The best model has the lowest AICc which happens to be the ARIMA 1,1,0 model in this case.

us_gdp_bc |> 
  model(ARIMA(bc ~ 1 + pdq(1,1,0))) |>
  gg_tsresiduals()

The residuals show a relatively constant variance and close to normal distribution. All acf points are also within the critical value shown by the blue dashed line.

e. produce forecasts of your fitted model. Do the forecasts look reasonable?

us_gdp_bc |>
  model(ARIMA(bc ~ 1 + pdq(1,1,0))) |>
  forecast(h=10) |>
  autoplot(us_gdp_bc)

The forecast seems reasonable since it follows the overall slope of the existing data.

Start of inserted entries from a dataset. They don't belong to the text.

Computed values

Calculations on FeAsSe in Pmn21 with r2SCAN yield a Fe-site Vzz of -8.86 ×10²¹ V/m², an EFG asymmetry parameter η at the Fe site of 0.55, an As-site Vzz of 23.0 ×10²¹ V/m², an EFG asymmetry parameter η at the As site of 0.65, an absolute value of the nuclear quadrupole coupling constant of arsenic of 173 MHz and a maximum arsenic nuclear quadrupole resonance (NQR) frequency of 92.4 MHz.

Calculations on BaFe3Sn6 in Cmcm with r2SCAN yield a mean atomic volume of 23.5 Å³ per atom.

Calculations on Y3IrAg2In3 in P-62m with r2SCAN yield an interband imaginary permittivity ε″ at 0.5 eV of 57, an interband imaginary permittivity ε″ at 0.75 eV of 48, an interband imaginary permittivity ε″ at 1 eV of 26, an interband imaginary permittivity ε″ at 1.25 eV of 17, an interband imaginary permittivity ε″ at 1.5 eV of 14 and an interband imaginary permittivity ε″ at 2 eV of 19.

With r2SCAN, we obtain for Cs3HSe2O8 in C2/m an average Bader charge of Cs of 0.91 e, an average Bader charge of H of 0.64 e, an average Bader charge of Se of 2.92 e and an average Bader charge of O of -1.15 e.

With r2SCAN, we obtain for LaIrPtGa2 in P4/nmm a shear modulus G of 39.8 GPa, an E of 109 GPa, a Poisson's coefficient ν of 0.37, a calculated density of 11.5 g/cc, a bulk modulus B of 136 GPa and a universal anisotropy of 0.03.

Calculations on RbInMo2O8 in P-3m1 with r2SCAN yield a Mo 4d orbital occupancy per atom of 3.4, a barycentre of the filled part of the Mo 4d band referenced to the valence band edge Ev of -3.25 eV, an O 2p orbital occupancy per atom of 4.8 and a barycentre of the filled part of the O 2p band referenced to the valence band edge Ev of -1.59 eV.

With r2SCAN, we obtain for Cu2ZnAl in Pmm2 a mean imaginary part of the interband dielectric function from 800 to 2500 nm of 22.

With r2SCAN, we obtain for Sr3Zn3Ga2 in Cmcm a 400–700 nm absorption cross section per volume of a sphere in water in the small-particle limit of 21 μm²/μm³ and a 700–1350 nm absorption cross section per volume of a sphere in water in the small-particle limit of 5.6 μm²/μm³.

Calculations on Pt3Cu5 in Cmmm with r2SCAN yield a resistivity–mean free path product along the worst axis of 11.2 ×10⁻¹⁶ Ω m².

With r2SCAN, we obtain for LaZrNi8B2 in P6/mmm a mean atoms-in-molecules (AIM) basin volume for La of 18.9 Å³, a mean atoms-in-molecules (AIM) basin volume for Zr of 13.4 Å³, a mean atoms-in-molecules (AIM) basin volume for Ni of 12.3 Å³ and a mean atoms-in-molecules (AIM) basin volume for B of 7.5 Å³.

With r2SCAN, we obtain for Y3PdPt2In3 in P-62m an In 5s orbital occupancy per atom of 1.1, a mean energy of the filled indium 5s states measured from the Fermi level of -5.91 eV, an In 5p orbital occupancy per atom of 2.3 and a mean energy of the filled indium 5p states measured from the Fermi level of -2.52 eV.

Calculations on Ba2CaPt4Zn3 in P-4m2 with r2SCAN yield a formation energy of -0.73 eV/atom.

Calculations on TiRh4Zn3 in P4/mmm with r2SCAN yield a closest Rh–Zn contact distance of 2.60 Å and a closest Ti–Rh contact distance of 2.61 Å.

With r2SCAN, we obtain for Hf3Al4C6 in R-3m (remark: metallic, and in good metals electrons carry most of the heat) an electronic thermal conductivity LσT at 300 K (Wiedemann–Franz) of 21 W/m·K, a Pugh's ductility index (B/G) of 1.36, a longitudinal wave velocity of 7.28 km s⁻¹, a transverse elastic wave velocity vt of 4.44 km s⁻¹, a vm of 4.90 km s⁻¹, a Debye temp. of 639 K and a κ_min of 1.7 W/m·K.

Calculations on FeTa2S4 in P-3m1 with r2SCAN+rVV10 yield a largest magnetic moment from the spin density integrated over an atomic sphere of 3.07 μ_B.

Calculations on K2Cr2TiTe6 in C2/m with r2SCAN+rVV10 yield a N(EF) of 0.079 per eV per atom.

With r2SCAN, we obtain for FePtAu2 in P4mm a bare intraband plasma frequency ħω_p of 6.41 eV, a minimum unscreened ħω_p over polarizations of 6.04 eV, an energy of the lowest-lying plasmon of 23.20 eV, a LSPR quality factor −ε′/ε″ (λ = 633 nm) of 0.43, a solar energy absorption of an opaque layer of 32 % and a luminous transmittance of a 10 nm thick film of 23 %.

Calculations on Tl2HgAuCl6 in C2/m with r2SCAN+rVV10 yield a mean atoms-in-molecules (AIM) basin volume for Tl of 31.4 Å³, a mean atoms-in-molecules (AIM) basin volume for Hg of 22.7 Å³, a mean atoms-in-molecules (AIM) basin volume for Au of 20.4 Å³ and a mean atoms-in-molecules (AIM) basin volume for Cl of 28.7 Å³.

With r2SCAN+rVV10, we obtain for In2PoS4 in I4/m a splitting of the top two valence bands of 0.76 eV.

With r2SCAN+rVV10, we obtain for La6Sb2Te3Se in C2/m an ωp of 2.96 eV, a root-mean-square Fermi velocity of 4.93 ×10⁵ m/s, an interconnect figure of merit ρλ of 29.0 ×10⁻¹⁶ Ω m², a smallest principal plasma frequency of 2.79 eV, a largest intraband plasma frequency of 3.19 eV and a ρ × λ (best axis) of 25.4 ×10⁻¹⁶ Ω m².

With r2SCAN, we obtain for Pd9AlSn2 in P4/mmm an ωp of 3.48 eV, a root-mean-square Fermi velocity of 3.36 ×10⁵ m/s, an interconnect figure of merit ρλ of 16.0 ×10⁻¹⁶ Ω m², a smallest principal plasma frequency of 3.29 eV, a largest intraband plasma frequency of 3.57 eV and a ρ × λ (best axis) of 15.8 ×10⁻¹⁶ Ω m².

Calculations on Zr3Pd2PtZn3 in P-62m with r2SCAN yield an interband imaginary permittivity ε″ at 0.5 eV of 118, an interband imaginary permittivity ε″ at 0.75 eV of 45, an interband imaginary permittivity ε″ at 1 eV of 30, an interband imaginary permittivity ε″ at 1.25 eV of 17, an interband imaginary permittivity ε″ at 1.5 eV of 16 and an interband imaginary permittivity ε″ at 2 eV of 25.

With r2SCAN, we obtain for MgIr2In4 in R-3m a mean atomic volume of 22.6 Å³ per atom.

Calculations on Rb3Ti3P7S25 in P6_3 with r2SCAN+rVV10 shifted to the HSE06 gap yield a static index of refraction (electronic only) of 2.29, an optical dielectric constant of 5.24, an index of refraction at 589 nm of 2.51, a zero-frequency electronic birefringence Δn(0) of 0.051, a birefringence at 589 nm of 0.040 and a threshold energy for direct absorption of 1 per micrometer of 2.35 eV.

Calculations on BaIrO3 (barium iridium trioxide) in P6_3mc with r2SCAN yield a λ_dip (reflectance) of 600 nm and a reflectance at the dip minimum of 10 %.

With r2SCAN, we obtain for LiLaAmSbO6 in P-1 a mean atoms-in-molecules (AIM) basin volume for Li of 3.1 Å³, a mean atoms-in-molecules (AIM) basin volume for La of 17.7 Å³, a mean atoms-in-molecules (AIM) basin volume for Am of 17.5 Å³, a mean atoms-in-molecules (AIM) basin volume for Sb of 8.6 Å³ and a mean atoms-in-molecules (AIM) basin volume for O of 13.3 Å³.

Calculations on K2MgCuH5 in Cmc2_1 with r2SCAN shifted to the HSE06 gap yield a static index of refraction (electronic only) of 1.84, an optical dielectric constant of 3.40, an index of refraction at 589 nm of 1.92, a zero-frequency electronic birefringence Δn(0) of 0.149, a birefringence at 589 nm of 0.199 and an Abbe number (νd) of 14.

With r2SCAN, we obtain for BaMgAg4In2 in R-3m an In 5p orbital occupancy per atom of 2.9 and a mean energy of the filled indium 5p states measured from the Fermi level of -2.30 eV.

With r2SCAN+rVV10, we obtain for Ca2CdSb2 in Pnma a second-order elastic constant C44 of 37.5 GPa, a second-order elastic constant C55 of 19.4 GPa and a second-order elastic constant C66 of 31.4 GPa.

Calculations on C12H13CuNO3 in P-1 with r2SCAN+rVV10 yield a mean atoms-in-molecules (AIM) basin volume for N of 13.6 Å³, a mean atoms-in-molecules (AIM) basin volume for H of 6.6 Å³, a mean atoms-in-molecules (AIM) basin volume for Cu of 10.6 Å³, a mean atoms-in-molecules (AIM) basin volume for C of 10.3 Å³ and a mean atoms-in-molecules (AIM) basin volume for O of 14.4 Å³.

With r2SCAN, we obtain for Hf4C2Sb in Cmcm an interband imaginary permittivity ε″ at 0.5 eV of 33, an interband imaginary permittivity ε″ at 0.75 eV of 31, an interband imaginary permittivity ε″ at 1 eV of 34, an interband imaginary permittivity ε″ at 1.25 eV of 26, an interband imaginary permittivity ε″ at 1.5 eV of 21 and an interband imaginary permittivity ε″ at 2 eV of 15.

With r2SCAN, we obtain for CuIn3 in P21/m a resistivity–mean free path product along the worst axis of 11.9 ×10⁻¹⁶ Ω m².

f. compare the results with what you would obtain using ETS() (with no transformation).

us_gdp_bc |>
  model("ARIMA" = ARIMA(bc ~ 1+ pdq(1,1,0)), 
        "ETS" = ETS(bc ~ error("A") + trend("A") + season("N"))) |>
  forecast(h=10) |> 
  autoplot(us_gdp_bc, level = NULL)

The results of the forecasts seem similar but the ARIMA model projects slightly higher values than ETS.

us_gdp_bc |>
  slice(-n()) |>
  stretch_tsibble(.init = 10) |>
  model("ARIMA" = ARIMA(bc ~ 1 + pdq(1,1,0)),
        "ETS" =ETS(bc ~ error("A") + trend("A") + season("N"))) |>
  forecast(h=1) |>
  accuracy(us_gdp_bc) |>
  select(.model, RMSE:MAPE)

The ARIMA model has lower RMSE, MAE, and MAPE but higher MPE. Since models with lower RMSE are seen as better, ARIMA is the better model in this case.